30. Indeed, in its opinion No. 21/2011, the Working Group found that the deprivation of liberty of one of Mr. Tabarzadi’s counsels, namely, Ms. Nasrin Sotoudeh, was arbitrary in violation of articles 9, 10, 19, 20 and 21 of the Universal Declaration of Human Rights and articles 9, 14, 19, 21 and 22 of the Covenant. Similarly, the Government has failed to rebut the allegation that another of Mr. Tabarzadi’s attorneys, Mr. Mohammad Oliyaeifard, was also arrested and imprisoned, in part for his representation of Mr. Tabarzadi. Further allegations that the Government harassed and detained three of Mr. Tabarzadi’s other attorneys, Mr. Jahangir Mahmoudi, Ms. Giti Pourfazel and Mr. Abdolfattah Soltani were not contested either.
31. The right to be effectively defended by a lawyer, as provided for in article 14, paragraph 3, of the Covenant, is one of the core features of a fair trial. For this reason, the Working Group considers that the fact of hindering lawyers from fulfilling their task effectively and in a timely manner constitutes a grave violation of the fundamental right to a fair trial.

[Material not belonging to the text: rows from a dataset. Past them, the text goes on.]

Lu 0.403 -15.035 -3.899
Ta -7.183 -12.486 -3.876
Ta -2.129 -12.491 -3.894
Ta 2.925 -12.494 -3.913
Lu -9.697 -9.589 -3.863
Lu -4.665 -9.579 -3.874
Lu 0.401 -9.595 -3.902
Lu 5.455 -9.587 -3.923
Ta -7.17 -7.074 -3.88
Ta -2.125 -7.065 -3.897
Ta 2.927 -7.066 -3.907
Lu -4.655 -4.167 -3.884
Lu 0.401 -4.163 -3.902
Ta -2.13 -1.64 -3.895
O -5.991 -16.715 -3.068
O -0.928 -16.732 -3.081
O -11.047 -11.295 -3.06
O -5.983 -11.288 -3.083
O -0.935 -11.293 -3.089
O 4.113 -11.292 -3.106
O -5.99 -5.851 -3.085
O -0.933 -5.865 -3.092
O -1.1 -19.371 -2.603
O -3.45 -18.633 -2.607
O -6.131 -13.916 -2.563
O -1.077 -13.923 -2.584
O 3.975 -13.916 -2.602
O -8.498 -13.221 -2.592
O -3.441 -13.207 -2.603
O 1.609 -13.216 -2.627
O -1.067 -8.49 -2.586
O 3.976 -8.493 -2.597
O -6.127 -8.45 -2.557
O -8.517 -7.813 -2.645
O -3.429 -7.785 -2.604
O 1.614 -7.784 -2.615
O -1.082 -3.069 -2.585
O -3.444 -2.357 -2.605
O -3.582 -15.837 -2.094
O 1.487 -15.849 -2.119
O -8.635 -10.445 -2.099
O -3.579 -10.408 -2.099
O 1.473 -10.414 -2.115
O 6.515 -10.415 -2.132
O -3.577 -4.986 -2.104
O 1.472 -4.989 -2.115
Ta -2.399 -20.062 -1.295
Lu 0.185 -17.563 -1.255
Lu -4.917 -17.538 -1.284
Ta -7.446 -14.639 -1.276
Ta -2.388 -14.639 -1.288
Ta 2.662 -14.639 -1.309
Lu -9.971 -12.102 -1.272
Lu -4.933 -12.096 -1.279
Lu 0.139 -12.113 -1.301
Lu 5.186 -12.114 -1.318
Ta -7.489 -9.201 -1.25
Ta -2.381 -9.213 -1.295
Ta 2.662 -9.212 -1.309
Lu -4.927 -6.698 -1.287
Lu 0.135 -6.683 -1.303
Ta -2.395 -3.786 -1.291
O -1.199 -15.833 -0.483
O 3.867 -15.834 -0.528
O -6.275 -10.434 -0.46
O -1.193 -10.415 -0.49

32. Accordingly, the Working Group concludes that Mr. Tabarzadi’s arrest and detention violates rights and fundamental freedoms established in articles 9, 10, 11, 18, 19 and 21 of the Universal Declaration of Human Rights and articles 9, 14 and 19 of the International Covenant on Civil and Political Rights, to which the Islamic Republic of Iran is a State party.
33. In light of the foregoing, the Working Group renders the following opinion:
The deprivation of liberty of Mr. Tabarzadi is arbitrary, being in contravention of articles 9, 10, 11, 18, 19 and 21 of the Universal Declaration of Human Rights and articles 9, 14 and 19 of the International Covenant on Civil and Political Rights, and falls within categories II and III of the categories applicable to the consideration of cases submitted to the Working Group.
34. Consequent upon the opinion rendered, the Working Group requests the Government to take the necessary steps to remedy the situation of Mr. Tabarzadi and bring it into conformity with the norms and standards set forth in the International Covenant on Civil and Political Rights and the Universal Declaration of Humna Rights.
35. The Working Group believes that, taking into account all the circumstances of the case, the adequate remedy would be to release of Mr. Tabarzadi and accord him an enforceable right to compensation pursuant to article 9, paragraph 5 of the International Covenant on Civil and Political Rights.
36. The Working Group refers the allegations of torture and cruel, inhuman and degrading treatment of Mr. Tabarzadi to the Special Rapporteur on torture and other cruel, inhuman or degrading treatment or punishment, in accordance with paragraph 33 (a) of its methods of work.
[Adopted on 18 November 2011]
1 See Working Group on Arbitrary Detention, opinion No. 21/2011 (Islamic Republic of Iran).
2 General Assembly resolution 43/173, annex.